SELECTED EXCERPT:
★ ★ ★ ★

Training a logistic regression from Twitter comments¶
In this example, we’ll train a logistic regression to classify tweets using only the natural language text found in these tweets. We’ll only need about 800 tweets per user account.
Step 1: Embedding all tweets¶
We’ll use a collection of about 800 tweets from Bill Gates and Kanye West and train a logistic regression to predict (given a tweet) which account the tweet belongs to. In order to do that, we’ll first load the tweets from the basilica package.
library(jsonlite)
bill <- fromJSON(system.file("extdata/twitter/billgates.json", package="basilica"))
kanye <- fromJSON(system.file("extdata/twitter/kanyewest.json", package="basilica"))
Now that we’ve loaded the JSON files, we can embedded the text of these tweets using Basilica.
library(basilica)
conn <- connect("05e19f1c-39de-ed9c-ae42-feab42f5f84d")
embeddings <- rbind(embed_sentences(bill[, 7], conn=conn), embed_sentences(kanye[, 7], conn=conn)) # 7 is the index of the text
Step 2: Running PCA + Cleaning Data¶
Now that we have these embeddings, we’ll want to run PCA and get the 100 features that explain the most variance. We’ll also add a column to the matrix with the corresponding category each tweet belongs to.
pca <- prcomp(t(embeddings), center = TRUE,scale = TRUE)
features <- pca$rotation[,1:100]
type <- c(integer(dim(bill)[1]) + 1, integer(dim(kanye)[1]))
features <- cbind(type, features)
features <- data.frame(features[sample.int(nrow(features)),])
Step 3: Training the model¶
Finally, we can now train our model. In order to do that we’ll separate out the data into training and test data.
library(dplyr)
train_data <- sample_frac(features, 0.8)
train_index <- as.numeric(rownames(train_data))
test_data <- features[-train_index, ]
model <- glm(type ~ ., data = train_data, family = "binomial")
Step 4: Verifying Results¶
After training the model, we can verify who well it’s trained by taking a look at the confusion matrix.
predict <- predict(model, newdata=test_data, type = 'response')
table(train_data$type, predict > 0.5)
library(ROCR)
ROCRpred <- prediction(predict, test_data$type)
ROCRperf <- performance(ROCRpred, 'tpr','fpr')
plot(ROCRperf, colorize = TRUE, text.adj = c(-0.2,1.7))
You have now trained a logistic regression with only the natural
language text of the tweets and 800 data points per category and getting
an R squared of about 0.80
.

★ ★ ★ ★

HOW TO COMPLETE THIS TASK:
According to the logistic regression tutorial above, how many features are to be kept after running PCA on the embeddings?

COLLECTED MATERIAL:
★ ★ ★ ★

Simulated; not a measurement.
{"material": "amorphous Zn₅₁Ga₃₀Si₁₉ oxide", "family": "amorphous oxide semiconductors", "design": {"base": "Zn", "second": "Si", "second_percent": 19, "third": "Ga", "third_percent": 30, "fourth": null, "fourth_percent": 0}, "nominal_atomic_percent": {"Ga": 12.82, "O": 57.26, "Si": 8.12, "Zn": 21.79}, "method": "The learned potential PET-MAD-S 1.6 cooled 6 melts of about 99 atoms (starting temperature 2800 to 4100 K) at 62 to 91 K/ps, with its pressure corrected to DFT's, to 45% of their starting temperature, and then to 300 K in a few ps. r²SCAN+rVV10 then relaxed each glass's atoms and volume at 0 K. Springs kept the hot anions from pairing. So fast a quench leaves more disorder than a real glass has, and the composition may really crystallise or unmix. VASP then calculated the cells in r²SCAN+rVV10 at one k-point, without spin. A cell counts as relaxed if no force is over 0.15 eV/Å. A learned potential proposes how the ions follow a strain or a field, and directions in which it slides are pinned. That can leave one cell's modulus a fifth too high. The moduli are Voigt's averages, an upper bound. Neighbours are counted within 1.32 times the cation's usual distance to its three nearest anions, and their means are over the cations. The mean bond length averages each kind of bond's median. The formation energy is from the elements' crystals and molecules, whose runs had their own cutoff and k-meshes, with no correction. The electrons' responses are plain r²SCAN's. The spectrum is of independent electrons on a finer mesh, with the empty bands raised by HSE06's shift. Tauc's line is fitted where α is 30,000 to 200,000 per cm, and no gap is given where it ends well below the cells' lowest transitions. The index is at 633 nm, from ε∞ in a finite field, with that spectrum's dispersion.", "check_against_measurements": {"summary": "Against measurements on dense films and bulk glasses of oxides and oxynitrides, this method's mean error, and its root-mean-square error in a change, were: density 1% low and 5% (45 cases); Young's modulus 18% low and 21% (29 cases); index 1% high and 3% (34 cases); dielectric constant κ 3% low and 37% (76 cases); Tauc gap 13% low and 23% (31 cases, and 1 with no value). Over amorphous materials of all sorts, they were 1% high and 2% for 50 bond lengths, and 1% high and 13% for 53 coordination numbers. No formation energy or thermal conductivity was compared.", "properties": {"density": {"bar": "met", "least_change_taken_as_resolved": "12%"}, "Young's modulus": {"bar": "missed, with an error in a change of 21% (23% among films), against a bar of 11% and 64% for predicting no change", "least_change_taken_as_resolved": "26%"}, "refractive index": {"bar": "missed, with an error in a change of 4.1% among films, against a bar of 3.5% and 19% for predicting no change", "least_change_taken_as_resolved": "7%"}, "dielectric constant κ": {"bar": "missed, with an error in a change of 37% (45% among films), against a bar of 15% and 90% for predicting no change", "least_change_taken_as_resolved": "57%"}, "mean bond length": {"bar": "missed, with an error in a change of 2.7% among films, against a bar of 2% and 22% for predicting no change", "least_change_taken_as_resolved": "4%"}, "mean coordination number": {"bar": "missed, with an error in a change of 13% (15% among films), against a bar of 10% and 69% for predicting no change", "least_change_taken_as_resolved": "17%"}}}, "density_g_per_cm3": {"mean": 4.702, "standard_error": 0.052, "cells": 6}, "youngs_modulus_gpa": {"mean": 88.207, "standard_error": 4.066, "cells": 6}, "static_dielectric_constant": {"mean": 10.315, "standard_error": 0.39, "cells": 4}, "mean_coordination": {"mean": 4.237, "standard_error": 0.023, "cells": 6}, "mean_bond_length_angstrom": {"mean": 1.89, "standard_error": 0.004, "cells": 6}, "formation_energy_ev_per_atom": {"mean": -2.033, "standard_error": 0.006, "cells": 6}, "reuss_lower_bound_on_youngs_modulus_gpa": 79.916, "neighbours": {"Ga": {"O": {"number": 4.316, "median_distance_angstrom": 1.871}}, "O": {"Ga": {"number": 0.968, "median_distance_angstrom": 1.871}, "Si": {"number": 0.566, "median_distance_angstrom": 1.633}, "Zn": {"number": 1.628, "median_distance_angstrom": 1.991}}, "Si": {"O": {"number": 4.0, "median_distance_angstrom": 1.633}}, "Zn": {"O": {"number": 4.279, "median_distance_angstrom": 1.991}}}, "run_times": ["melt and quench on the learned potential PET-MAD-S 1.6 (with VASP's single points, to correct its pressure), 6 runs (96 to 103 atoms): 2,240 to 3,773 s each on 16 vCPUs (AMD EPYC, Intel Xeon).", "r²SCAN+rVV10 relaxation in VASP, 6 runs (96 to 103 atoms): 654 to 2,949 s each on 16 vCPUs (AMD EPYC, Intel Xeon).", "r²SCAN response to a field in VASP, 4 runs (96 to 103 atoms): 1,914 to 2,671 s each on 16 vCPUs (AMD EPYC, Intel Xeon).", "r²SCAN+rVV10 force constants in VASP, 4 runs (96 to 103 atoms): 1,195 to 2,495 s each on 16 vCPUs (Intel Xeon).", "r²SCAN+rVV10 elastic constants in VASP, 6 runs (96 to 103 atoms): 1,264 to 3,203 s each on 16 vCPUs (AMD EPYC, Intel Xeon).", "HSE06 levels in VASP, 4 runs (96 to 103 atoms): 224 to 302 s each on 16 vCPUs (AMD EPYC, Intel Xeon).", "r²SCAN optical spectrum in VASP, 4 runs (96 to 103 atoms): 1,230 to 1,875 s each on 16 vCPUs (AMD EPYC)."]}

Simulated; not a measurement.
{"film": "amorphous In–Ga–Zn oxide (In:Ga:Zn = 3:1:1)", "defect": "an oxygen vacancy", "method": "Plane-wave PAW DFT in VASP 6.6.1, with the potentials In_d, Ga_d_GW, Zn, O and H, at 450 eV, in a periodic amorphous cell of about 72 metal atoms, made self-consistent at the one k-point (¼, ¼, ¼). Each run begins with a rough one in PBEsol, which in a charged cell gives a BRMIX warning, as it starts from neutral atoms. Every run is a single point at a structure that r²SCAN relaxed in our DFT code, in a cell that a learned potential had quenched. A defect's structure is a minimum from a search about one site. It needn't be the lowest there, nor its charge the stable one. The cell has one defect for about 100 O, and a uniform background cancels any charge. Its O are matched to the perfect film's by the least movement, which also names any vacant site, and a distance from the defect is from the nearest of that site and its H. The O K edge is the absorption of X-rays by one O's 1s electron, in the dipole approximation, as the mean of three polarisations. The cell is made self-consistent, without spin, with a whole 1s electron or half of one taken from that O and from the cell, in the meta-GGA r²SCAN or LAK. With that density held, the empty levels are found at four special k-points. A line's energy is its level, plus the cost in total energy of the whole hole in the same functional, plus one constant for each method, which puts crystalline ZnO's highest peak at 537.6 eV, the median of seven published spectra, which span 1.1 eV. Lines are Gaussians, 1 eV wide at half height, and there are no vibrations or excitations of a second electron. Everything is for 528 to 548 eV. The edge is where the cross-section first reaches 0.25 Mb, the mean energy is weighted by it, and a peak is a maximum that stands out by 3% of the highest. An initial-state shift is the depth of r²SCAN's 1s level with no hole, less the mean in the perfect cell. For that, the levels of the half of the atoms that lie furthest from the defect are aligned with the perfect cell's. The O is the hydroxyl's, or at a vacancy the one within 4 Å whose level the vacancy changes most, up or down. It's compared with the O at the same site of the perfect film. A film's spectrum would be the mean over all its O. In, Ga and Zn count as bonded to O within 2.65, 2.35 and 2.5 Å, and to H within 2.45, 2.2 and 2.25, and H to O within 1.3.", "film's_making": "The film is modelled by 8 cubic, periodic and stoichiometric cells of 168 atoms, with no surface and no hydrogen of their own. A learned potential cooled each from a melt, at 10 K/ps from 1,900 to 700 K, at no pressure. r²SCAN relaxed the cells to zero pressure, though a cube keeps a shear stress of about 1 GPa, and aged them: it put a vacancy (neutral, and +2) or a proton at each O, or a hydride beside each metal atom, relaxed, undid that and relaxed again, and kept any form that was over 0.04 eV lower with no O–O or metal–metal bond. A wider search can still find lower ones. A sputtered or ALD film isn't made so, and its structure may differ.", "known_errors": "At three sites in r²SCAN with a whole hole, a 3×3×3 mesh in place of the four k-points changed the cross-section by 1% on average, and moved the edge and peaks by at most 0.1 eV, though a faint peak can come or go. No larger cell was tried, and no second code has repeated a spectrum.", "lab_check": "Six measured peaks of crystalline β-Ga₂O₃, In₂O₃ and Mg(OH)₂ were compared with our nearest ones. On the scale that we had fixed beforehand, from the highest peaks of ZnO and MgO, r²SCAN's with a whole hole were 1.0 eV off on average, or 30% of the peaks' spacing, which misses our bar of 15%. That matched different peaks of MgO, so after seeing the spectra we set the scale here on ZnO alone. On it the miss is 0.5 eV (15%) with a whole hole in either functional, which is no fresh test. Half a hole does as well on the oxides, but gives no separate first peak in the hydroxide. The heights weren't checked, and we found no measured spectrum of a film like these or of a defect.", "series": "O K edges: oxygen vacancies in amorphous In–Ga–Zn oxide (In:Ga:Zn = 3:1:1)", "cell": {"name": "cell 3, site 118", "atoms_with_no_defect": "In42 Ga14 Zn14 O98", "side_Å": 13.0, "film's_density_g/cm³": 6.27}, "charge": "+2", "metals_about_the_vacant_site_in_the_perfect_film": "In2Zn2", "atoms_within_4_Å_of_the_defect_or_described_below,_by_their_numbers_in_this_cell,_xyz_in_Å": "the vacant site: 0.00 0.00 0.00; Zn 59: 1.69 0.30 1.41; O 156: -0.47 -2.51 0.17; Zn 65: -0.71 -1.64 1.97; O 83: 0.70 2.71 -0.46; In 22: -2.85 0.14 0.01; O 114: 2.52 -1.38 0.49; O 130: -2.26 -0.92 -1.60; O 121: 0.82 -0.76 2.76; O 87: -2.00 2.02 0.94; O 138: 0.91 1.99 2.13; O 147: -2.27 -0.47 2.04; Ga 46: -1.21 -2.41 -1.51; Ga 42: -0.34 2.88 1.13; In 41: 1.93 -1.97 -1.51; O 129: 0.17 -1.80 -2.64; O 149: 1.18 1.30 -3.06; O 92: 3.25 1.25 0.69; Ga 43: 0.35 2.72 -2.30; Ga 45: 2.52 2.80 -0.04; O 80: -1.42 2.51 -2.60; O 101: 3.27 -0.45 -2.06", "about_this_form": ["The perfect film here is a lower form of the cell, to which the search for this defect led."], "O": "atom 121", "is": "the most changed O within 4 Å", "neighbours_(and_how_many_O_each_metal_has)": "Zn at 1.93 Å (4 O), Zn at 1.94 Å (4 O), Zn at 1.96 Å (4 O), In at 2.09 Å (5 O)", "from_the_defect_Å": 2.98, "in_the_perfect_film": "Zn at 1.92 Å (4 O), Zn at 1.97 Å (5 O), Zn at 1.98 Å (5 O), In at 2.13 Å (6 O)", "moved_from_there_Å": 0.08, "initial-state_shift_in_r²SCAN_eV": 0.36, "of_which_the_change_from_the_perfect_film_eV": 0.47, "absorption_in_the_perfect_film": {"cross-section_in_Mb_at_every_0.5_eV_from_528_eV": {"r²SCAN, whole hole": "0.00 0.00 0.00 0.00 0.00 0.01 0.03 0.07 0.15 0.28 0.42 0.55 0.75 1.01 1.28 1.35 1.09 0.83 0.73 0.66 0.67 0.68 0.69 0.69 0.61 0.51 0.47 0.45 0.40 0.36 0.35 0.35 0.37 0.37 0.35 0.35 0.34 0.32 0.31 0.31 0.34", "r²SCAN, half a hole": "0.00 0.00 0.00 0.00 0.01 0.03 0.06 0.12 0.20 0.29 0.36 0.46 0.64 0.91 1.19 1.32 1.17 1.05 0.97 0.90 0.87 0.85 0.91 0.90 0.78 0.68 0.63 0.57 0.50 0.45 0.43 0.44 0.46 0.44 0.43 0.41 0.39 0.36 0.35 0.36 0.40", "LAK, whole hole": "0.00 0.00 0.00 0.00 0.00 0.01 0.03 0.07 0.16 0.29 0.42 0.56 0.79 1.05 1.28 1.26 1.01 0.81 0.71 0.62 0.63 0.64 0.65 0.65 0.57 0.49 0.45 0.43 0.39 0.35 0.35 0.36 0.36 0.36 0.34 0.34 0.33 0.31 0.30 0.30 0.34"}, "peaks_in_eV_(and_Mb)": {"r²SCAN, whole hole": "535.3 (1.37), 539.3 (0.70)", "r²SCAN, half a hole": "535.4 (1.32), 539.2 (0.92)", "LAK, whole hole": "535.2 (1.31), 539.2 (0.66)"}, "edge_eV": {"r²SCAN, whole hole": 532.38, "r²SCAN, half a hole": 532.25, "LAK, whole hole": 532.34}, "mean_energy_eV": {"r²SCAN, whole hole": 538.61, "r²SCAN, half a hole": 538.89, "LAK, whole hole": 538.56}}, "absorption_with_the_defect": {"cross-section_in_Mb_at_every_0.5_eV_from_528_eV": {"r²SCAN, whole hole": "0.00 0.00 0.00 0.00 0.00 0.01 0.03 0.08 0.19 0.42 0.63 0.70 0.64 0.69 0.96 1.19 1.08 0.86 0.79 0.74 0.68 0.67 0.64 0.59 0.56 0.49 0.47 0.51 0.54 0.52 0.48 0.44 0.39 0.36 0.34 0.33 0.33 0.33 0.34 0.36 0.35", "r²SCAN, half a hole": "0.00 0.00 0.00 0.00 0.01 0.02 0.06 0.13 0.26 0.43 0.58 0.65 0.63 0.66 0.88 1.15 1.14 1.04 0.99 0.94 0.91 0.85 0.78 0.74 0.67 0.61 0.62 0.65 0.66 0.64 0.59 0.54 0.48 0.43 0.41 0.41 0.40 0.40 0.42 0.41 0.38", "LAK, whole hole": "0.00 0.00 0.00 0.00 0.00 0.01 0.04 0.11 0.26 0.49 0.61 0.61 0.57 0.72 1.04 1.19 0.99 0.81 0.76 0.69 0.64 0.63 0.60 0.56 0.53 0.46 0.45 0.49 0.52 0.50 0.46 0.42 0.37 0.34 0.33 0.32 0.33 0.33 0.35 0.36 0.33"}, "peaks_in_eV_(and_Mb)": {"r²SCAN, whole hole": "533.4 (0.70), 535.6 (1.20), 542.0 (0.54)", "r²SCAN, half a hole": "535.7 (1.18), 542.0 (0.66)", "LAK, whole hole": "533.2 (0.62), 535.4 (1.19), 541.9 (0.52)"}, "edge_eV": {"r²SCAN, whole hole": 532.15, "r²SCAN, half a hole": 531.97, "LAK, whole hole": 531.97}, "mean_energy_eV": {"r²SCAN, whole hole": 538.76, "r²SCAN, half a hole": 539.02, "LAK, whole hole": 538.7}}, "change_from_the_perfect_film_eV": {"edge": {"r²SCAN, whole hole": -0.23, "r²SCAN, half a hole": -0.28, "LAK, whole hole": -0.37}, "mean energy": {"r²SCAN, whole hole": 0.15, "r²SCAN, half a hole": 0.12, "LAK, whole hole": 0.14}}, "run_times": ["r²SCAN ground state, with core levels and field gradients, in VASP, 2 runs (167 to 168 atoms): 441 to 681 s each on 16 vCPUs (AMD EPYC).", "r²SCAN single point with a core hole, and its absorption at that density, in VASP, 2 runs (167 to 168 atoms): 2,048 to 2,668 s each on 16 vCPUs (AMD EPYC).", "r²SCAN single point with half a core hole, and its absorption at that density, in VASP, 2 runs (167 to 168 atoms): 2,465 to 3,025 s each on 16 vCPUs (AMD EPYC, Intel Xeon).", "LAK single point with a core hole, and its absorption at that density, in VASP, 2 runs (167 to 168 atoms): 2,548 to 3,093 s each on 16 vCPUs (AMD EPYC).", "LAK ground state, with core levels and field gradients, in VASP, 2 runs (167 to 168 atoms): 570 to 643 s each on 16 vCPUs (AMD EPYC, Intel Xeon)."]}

★ ★ ★ ★

EXPECTED OUTPUT:
100, the ones that explain the most variance.